FolderSizes – Advances in Disk Space Analysis Performance

The release of FolderSizes 8 represented a major milestone for our market-leading storage analysis and reporting product. Not only did we introduce a range of valuable new features, but we re-engineered the product’s file system analysis engine from scratch – with stunning results (note that performance varies based upon storage device speed, etc.).

Since the public release of FolderSizes 8, we’ve received a number of inquiries from users asking how FolderSizes is able to perform as well as it does, especially when compared to similar products. Today I’d like to provide a high-level overview of where we’re at today and how we got here.

“SuperThreading” – A New Approach

The new FolderSizes 8 disk space analysis subsystem was built from the ground up to maximize parallelism and concurrency at all stages. It employs a user-customizable thread pool to minimize thread startup costs, and then intelligently allocates work using proprietary algorithms that maximize effectiveness and minimize the potential for thread contention.

This advanced threading system operates against a proprietary in-memory database model that iteratively constructs a complete working picture of the file system(s) being analyzed. The database dynamically adapts its internal storage model based upon the kind of workload assigned, ensuring that a minimal subset of information is stored in memory at any time, thereby vastly increasing scalability. Special memory compaction and data storage algorithms further ensure optimal memory usage.

All FolderSizes source code is developed using C/C++ and is compiled directly to 32 or 64 bit machine code instructions using the most powerful optimizing compilers available today. Optimizations occur not only during compilation, but also during runtime performance profiling, which optimizes the location of “hot” code paths during real-world program execution scenarios. These efforts result in amazingly fast program execution with minimal computational overhead and resource consumption. In other words, FolderSizes is not only blazingly fast – it’s also very efficient.

FolderSizes was the first product of its type to provide native 64-bit support – an accomplishment that many competing solutions have still not achieved.

FolderSizes also works very hard to optimize both local and network analysis workloads. It understands the semantic differences between these environments and adapts accordingly, ensuring the best possible experience regardless of whether you’re analyzing a local drive, a critical corporate NAS (network attached storage) device, or anything in between.

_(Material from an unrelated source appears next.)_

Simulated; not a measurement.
{"formula": "Pd5SnBi", "space_group": "P4/mmm", "property": "plasma frequency and Fermi velocity", "method": {"name": "r²SCAN", "program": "The DFT code and BoltzTraP2 26.3.1", "known_error": "In our tests on 28 metals, its plasma frequencies missed the measured ones by 13% in the median and were mostly too high, most of all in the magnets Fe and FeSn, at 1.7 and 2.6 times the measured."}, "notes": ["BoltzTraP2 interpolated the bands from 390 irreducible k-points. The sums over the Fermi surface are at 300 K, without spin–orbit coupling. The plasma frequency is Drude's, unscreened. All electrons are taken to have one mean free path λ, which isn't calculated. Correlations that make electrons heavier are left out."], "caution": "The crystal's structure or ground state is in some doubt; see the notes after the results.", "values": {"plasma_frequency_eV": 4.16, "rms_fermi_velocity_1e5_m_per_s": 5.34, "resistivity_times_mean_free_path_1e-16_ohm_m2": 16.2, "lowest_plasma_frequency_eV": 4.15, "highest_plasma_frequency_eV": 4.18, "resistivity_times_mean_free_path_along_best_axis_1e-16_ohm_m2": 15.9, "resistivity_times_mean_free_path_along_worst_axis_1e-16_ohm_m2": 16.9}, "structure": {"cell": {"a": 4.105, "c": 7.475}, "sites": [["Pd", "1a", 0, 0, 0], ["Pd", "4i", 0, 0.5, 0.2748], ["Sn", "1b", 0, 0, 0.5], ["Bi", "1c", 0.5, 0.5, 0]], "relaxed_in": "r²SCAN", "starting_structure": "a calculated one from the Alexandria database"}, "ground_state": {"method": "r²SCAN", "program": "dft", "energy_above_hull_meV_per_atom": 67, "magnetic_order": "none"}, "notes_on_the_results": {"notes": ["The plasma frequency is 4.15 eV in the ab plane and 4.18 along c, with a root mean square of 4.16. On their own k-mesh, these sums have 0.42 states per eV and atom at the Fermi level.", "The resistivity times λ is 15.9 × 10⁻¹⁶ Ω m² in the ab plane and 16.9 along c, with a harmonic mean of 16.2.", "The remaining notes are on the crystal's structure and ground state.", "Another structure of this formula, one built by analogy with a form of Pd₅SnP, in space group P4/mmm too but with its atoms arranged differently, lies 33 meV per atom below the crystal."]}, "run_times": {"this_property": ["r²SCAN single point with band energies, 2 runs (7 atoms, 384 k-points): 18 s (bands at 72 k-points) and 19 s (bands at 160 k-points) on 4 vCPUs (Intel Xeon).", "r²SCAN single point with band energies, 3 runs (7 atoms, 384 k-points): from 10 s (bands at 390 k-points) to 16 s (bands at 320 k-points) on 16 vCPUs (Intel Xeon), summing to 39 s.", "BoltzTraP2, band interpolation and Boltzmann transport, 3 runs (7 atoms, 5 bands): from 5 s (72 irreducible k-points) to 6 s (390 irreducible k-points) on 4 vCPUs (AMD EPYC), summing to 16 s.", "Together these used 14 vCPU-minutes."]}}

Collaboration, Experience and Pedigree

 This work was made possible through years of cooperation with many of the largest organizations in the world. FolderSizes provides storage analysis capabilities to the likes of ExxonMobil, Chevron, NASA, Comerica Bank, Marathon Oil, and thousands of other companies with massive data storage requirements. Our close working relationship with these customers has helped us build the most advanced and thoroughly battle-tested disk space analysis product in the world.

Not only is FolderSizes stress tested against massive, real-world storage subsystems, but we also maintain an extensive internal testing environment that includes numerous “extreme” state conditions. This has helped us to develop FolderSizes into a tool that performs with a high level of accuracy in environments where other products simply crash and burn.

FolderSizes is developed and published by Key Metric Software, a Traverse City, MI company specializing in file system analysis and reporting products. Initial work on FolderSizes began early in 2001, with the first formal release published in 2003. That’s over fifteen years of iterative development on FolderSizes. In fact, you can review the product release notes at any time to see exactly how the tool has evolved over the years.

We’re very proud of how FolderSizes has advanced over the years, and even more excited about the future.